Previously, to fulfill such an order, two coils were welded together. Thanks to new production lines, this operation is no longer necessary and saves on packaging and transportation.

The company is thus trying to capitalize on Polish demand for HRC, whose supply has been disrupted by much reduced Ukrainian production and the EU ban on Russian steel.

Russia, Ukraine, and Belarus together accounted for 25 percent of total Polish steel imports in 2021, meaning that the war in Ukraine has forced buyers to look for alternative suppliers.

In April, Zaporizhstal produced less steel than the previous year, and annual production declined accordingly. The plant produced only 68,900 tons of pig iron, down 81 percent from the previous year, 73,600 tons of crude steel, down 78 percent, and 65,700 tons of finished products, down 76.7 percent.
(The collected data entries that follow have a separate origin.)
Relaxed structures from a DFT study of a Si dangling bond (backed by three O) near the interface of SiO2 on Si0.75Ge0.25(110) strained to Si

They can include metastable forms and reference structures, such as a clean host or a free molecule. Learned potentials proposed many of the starting structures, and made any amorphous part.

A reaction's end (Ge24H8NO73Si128, net moment 1 μB), relaxed in r2SCAN:
234
Lattice="10.8886 0 0 0 11.5491 0 -0.1192 0.8476 31.2664" pbc="T T T"
Si 1.518 0.326 0.644
Si 1.495 4.082 0.561
Si 7.963 6.093 0.629
Si 1.469 7.896 0.611
Si 7.941 2.158 0.653
Si 2.845 6.018 0.705
Si 2.735 9.877 0.701
Si 6.628 0.221 0.848
Si 2.91 2.211 0.799
Si 6.695 4.137 0.835
Si 6.693 8.038 0.834
Si 8.065 9.937 0.789
Si 0.003 0.296 2.508
Si 9.496 2.195 2.47
Si 0.008 4.117 2.461
Si 9.493 6.028 2.459
Ge 0.018 7.952 2.539
Si 9.532 9.92 2.607
Si 4.021 6.048 2.728
Si 3.985 9.904 2.696
Si 5.348 0.244 2.781
Si 4.06 2.186 2.802
Ge 5.41 4.131 2.808
Ge 5.389 7.995 2.793
Si 1.236 0.267 4.543
Si 8.156 2.189 4.471
Si 1.281 4.157 4.49
Si 8.201 6.045 4.491
Si 6.783 0.283 4.615
Ge 2.611 2.197 4.647
Si 2.661 6.045 4.613
Si 1.292 7.943 4.593
Ge 2.64 9.898 4.635
Ge 8.184 9.899 4.595
Si 6.858 4.13 4.658
Si 6.821 7.944 4.667
Si 10.848 0.242 6.508
Ge 9.462 2.166 6.482
Ge -0.025 4.146 6.493
Si 4.076 6.04 6.509
Si 9.495 6.086 6.462
Si 10.86 7.977 6.539
Si 5.453 0.252 6.556
Ge 4.073 2.204 6.591
Si 5.466 4.142 6.552
Si 5.43 7.968 6.567
Si 4.077 9.894 6.56
Si 9.509 9.886 6.574
Ge 8.12 6.059 8.418
Ge 1.341 0.264 8.469
Si 6.786 0.261 8.485
Si 2.698 2.217 8.53
Si 8.12 2.186 8.466
Si 1.331 4.103 8.477
Si 6.77 4.099 8.49
Ge 2.713 6.046 8.475
Si 1.334 7.992 8.469
Si 6.745 8.002 8.521
Si 2.734 9.87 8.498
Si 8.142 9.894 8.492
Si 9.484 2.183 10.39
Si -0.017 4.082 10.404
Si 4.072 6.081 10.429
Ge 9.539 6.058 10.393
Si 0.013 8.015 10.424
Si 9.509 9.896 10.408
Si -0.038 11.816 10.435
Ge 5.401 11.811 10.441
Si 4.008 2.198 10.464
Ge 5.413 4.121 10.456
Si 5.426 7.983 10.475
Si 4.031 9.859 10.467
Si 8.13 2.188 12.319
Si 1.314 4.098 12.346
Si 2.674 2.184 12.392
Si 6.779 4.091 12.41
Ge 2.673 6.061 12.35
Ge 8.132 6.051 12.38
Si 1.303 8.016 12.402
Si 6.741 7.99 12.432
Si 2.703 9.897 12.415
Ge 8.159 9.896 12.38
Si 1.339 11.802 12.357
Si 6.772 11.83 12.396
Si 4.053 2.169 14.301
Ge 9.515 2.214 14.252
Si 0.003 4.149 14.29
Si 5.421 4.07 14.327
Ge 4.097 6.064 14.327
Si 9.525 6.062 14.304
Ge 0.013 11.779 14.348
Si 5.414 11.822 14.317
Si -0.031 7.979 14.351
Si 5.423 8.032 14.392
Si 4.027 9.917 14.387
Si 9.482 9.863 14.369
Si 1.454 4.097 16.145
Ge 8.07 6.053 16.191
Si 6.75 11.824 16.248
Si 2.775 2.166 16.259
Ge 8.193 2.191 16.269
Si 6.732 4.09 16.266
Si 2.725 6.033 16.259
Si 8.077 9.908 16.255
Si 1.351 11.847 16.337
Ge 1.306 7.971 16.36
Si 6.687 8.02 16.388
Si 2.711 9.922 16.38
Si 9.512 5.941 18.043
Si 0.179 4.191 18.055
Si 4.108 2.18 18.213
Si 9.659 2.323 18.177
Si 5.434 4.112 18.238
Si 4.025 5.994 18.201
Si 10.663 7.97 18.245
Si 9.414 9.967 18.16
Si 5.452 11.8 18.209
Si -0.034 11.811 18.266
Si 5.285 7.946 18.369
Si 4.001 9.977 18.388
O 8.593 5.511 19.35
H 3.183 2.166 19.387
O 8.623 2.757 19.388
O 1.035 4.334 19.473
O 3.08 6.005 19.549
O 8.527 10.096 19.549
O 6.449 11.748 19.523
O 6.379 4.111 19.598
O 0.851 11.587 19.639
O 6.09 7.668 19.802
O 3.127 10.282 19.768
Si 7.96 4.135 19.933
Si 1.894 5.341 20.414
Si 7.435 10.866 20.45
Si 0.261 7.92 20.532
Si 1.767 10.643 20.59
O 0.984 6.537 21.006
O 1.075 9.244 20.994
H 9.825 7.964 21.179
Si 6.115 8.201 21.325
O 6.645 9.728 21.285
O 8.272 4.145 21.492
O 8.112 11.897 21.495
O 2.499 4.508 21.645
O 4.643 8.233 22.017
O 1.953 11.442 21.974
O 7.004 7.231 22.29
O 4.953 3.976 22.54
O 3.088 2.096 22.564
Si 3.357 3.684 22.705
Si 8.732 4.612 22.947
Si 7.706 0.825 22.987
O 6.618 2.013 22.971
O 9.192 6.168 23.033
Si 2.092 0.973 23.164
O 9.973 3.714 23.44
Si 8.108 7.292 23.495
Si 6.091 3.414 23.563
Si 4.462 8.336 23.625
O 0.709 1.664 23.665
O 8.421 8.882 23.679
O 7.004 11.148 23.729
O 9.031 1.266 23.781
O 7.372 4.37 23.819
O 3.241 9.301 24.003
Si 10.208 2.292 24.175
O 2.93 4.048 24.235
O 4.106 6.857 24.206
O 5.83 8.915 24.29
Si 7.232 9.729 24.427
O 2.721 11.796 24.477
O 0.906 9.864 24.912
O 5.336 3.254 25
O 7.788 6.851 25.041
Si 2.463 10.282 25.019
H 0.234 10.303 25.448
Si 3.89 3.783 25.521
Si 3.555 6.653 25.721
O 10.111 2.547 25.784
O 1.951 6.869 25.804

January-April pig iron production decreased by 45.1% year-on-year to 830,200 tons, crude steel production decreased by 45.8% to 721,000 tons, and finished product production decreased by 44.1% to 630,100 tons.

At the end of March, the steel mill partially resumed production of its operations (read article here) for subsequent shipment of product to the European market. In early April, blast furnaces No. 3 and No. 4 were started up. As a result, April saw Zaporizhstal working at about 50 percent capacity utilization.

Metinvest suspended all production at the steel mill on March 2 due to intensified fighting following the Russian invasion, putting its Zaporizhya coke plant, Zaporizhkoks, offline for use.

Last year, Zaporizhstal produced 4.5 million tons of pig iron, 3.8 million tons of crude oil, and 3.2 million tons of finished steel, with production almost stable from the previous year.